### INSTRUCTIONS FOR THE TASK
Use the passage on fiction and plot holes to answer these questions.
(a) What did the writer answer when asked what they do for a living?
(b) What is the title of Larry Block's book about writing?
(c) How many stories does the writer offer up as proof, and in what format are they told?

Well, one might offer, this is fiction. By definition, it’s made up. Someone once asked me what I do for a living and I answered that I’m a professional liar. I make stuff up that doesn’t exist and isn’t true, and I try to do it well enough that for a brief period of time, you as the reader or viewer will buy into it.

 

It’s why the great Larry Block entitled one of the best books I’ve ever read about writing Telling Lies For Fun And Profit.

 

That’s really the secret, isn’t it? Doing it so well that you don’t get caught and make a buck in the process…

 

As proof, let me offer up three stories—all told in the format of the motion picture—that demonstrate beautifully how one can lie one’s arse off and get away with it. Each of these three movies was very successful; even to some extent, classics. And yet each one of them is founded on a plot hole that is so glaring, so egregious, that you wonder how the writers managed to get away with it.

### GIVEN DATA

formula	space group	theory	remark	highest phonon wavenumber at q = 0 (without LO–TO splitting) [1/cm]
ZrCaTeO6	P-31c	ML-r²SCAN	without LO-TO splitting	703
Co2CO4	R-3m	ML-r2SCAN+U	without LO-TO splitting	1541
Ac6WO12	R-3	ML-r2SCANh	without LO-TO splitting	729
FeCsF4	Pnma	ML-r2SCAN+U+rVV10	without LO-TO splitting	604
Te2S5	P21	ML-r²SCAN	without LO-TO splitting	487
TlAlO2	Pbcm	ML-r²SCAN	without LO-TO splitting	902
RbBi(SCP)4	P21212	ML-r²SCAN	without LO-TO splitting	1461
V2Cr2OF6	Fd-3m	ML-r2SCAN+U	without LO-TO splitting	546
Cu2Ra3O4F2	I4/mmm	ML-r²SCAN	without LO-TO splitting	492
GaAg4Se4	I-42m	ML-r²SCAN	without LO-TO splitting	232
Li6Zr6HCl18	P1	ML-r²SCAN	without LO-TO splitting	853
Ta2Ca3O8	C2/c	ML-r2SCAN0	without LO-TO splitting	842
Ti3Ba2Se8	C2/m	ML-r2SCAN+rVV10	without LO-TO splitting	283
Ra2Si3O8	P1	ML-r2SCAN0	without LO-TO splitting	1158
PdBaTeO6	P312	ML-r²SCAN	without LO-TO splitting	662
Mn3CoCuSbTe3	P-1	ML-r2SCAN+rVV10	without LO-TO splitting	231
Ga2SeS	P21/c	ML-r2SCAN+rVV10	without LO-TO splitting	362
Al5BO5	R3	ML-r²SCAN	without LO-TO splitting	920
MgZnSiO4	I212121	ML-r2SCANh	without LO-TO splitting	936
BiCaS2F	P4/nmm	ML-r2SCAN+rVV10	without LO-TO splitting	391
Sr32RhSn16	Im-3m	ML-r²SCAN	without LO-TO splitting	158
CdSnAs2	I-42d	ML-HSEsol	without LO-TO splitting	235
LaO2H2Cl	P21/m	ML-r2SCAN+rVV10	without LO-TO splitting	3772
Zn2Ca12HN9	Pnnm	ML-r²SCAN	without LO-TO splitting	729
Mn11Sn21	R-3m	ML-r²SCAN	without LO-TO splitting	215
Ag3KSe2	C2/m	ML-r²SCAN	without LO-TO splitting	176
Al2MnO4	C2	ML-r2SCAN+U	without LO-TO splitting	809
GaAlP2	R3m	ML-r2SCAN+rVV10	without LO-TO splitting	445
TbCuAl5O10	Ibam	ML-r²SCAN	without LO-TO splitting	890
RhScF6	R-3	ML-r²SCAN	without LO-TO splitting	626
SnBi2O4F2	Pnma	ML-r²SCAN	without LO-TO splitting	693
ZnSeO3	Pnma	ML-r²SCAN	without LO-TO splitting	786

CrCoAs2 [P21/m] by ML-r²SCAN → second-order elastic constant C11 188 GPa
NiV3 [No. 223] by ML-r²SCAN → second-order elastic constant C11 410 GPa
Co2TeO3 [C2/c] by ML-r²SCAN+U → second-order elastic constant C11 97 GPa
C6GaNb12Si2 [No. 69] by ML-r²SCAN → second-order elastic constant C11 399 GPa
RbK2Mg2F7 [I4/mmm] by ML-r²SCAN → second-order elastic constant C11 106 GPa
InSn2Te [No. 122] by ML-r²SCAN+rVV10 → second-order elastic constant C11 45 GPa
Y3Mg4Al2 [C2/m] by ML-r²SCAN → second-order elastic constant C11 92 GPa
AgAu2V [No. 123] by ML-r²SCAN → second-order elastic constant C11 189 GPa
Hf2MgTi2 [No. 65] by ML-r²SCAN → second-order elastic constant C11 139 GPa
ordered Rb0.75K0.25GaO2 [No. 1] by ML-r²SCAN+rVV10 → second-order elastic constant C11 98 GPa
CuLi3Nb3P6 [No. 12] by ML-r²SCAN → second-order elastic constant C11 177 GPa
Co3Ni3V2 [No. 47] by ML-r²SCAN → second-order elastic constant C11 310 GPa
CrMg2MoO8 [No. 146] by ML-r²SCAN → second-order elastic constant C11 134 GPa
C8H10IN3O2 [No. 9] by ML-r²SCAN+rVV10 → second-order elastic constant C11 22 GPa
Fe7MgNi12Pt3Ti [No. 123] by ML-r²SCAN → second-order elastic constant C11 270 GPa
Cd6In2N [No. 225] by ML-r²SCAN → second-order elastic constant C11 74 GPa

### RESPONSE
(a) That they are a professional liar.
(b) Telling Lies For Fun And Profit.
(c) Three, all told in the format of the motion picture.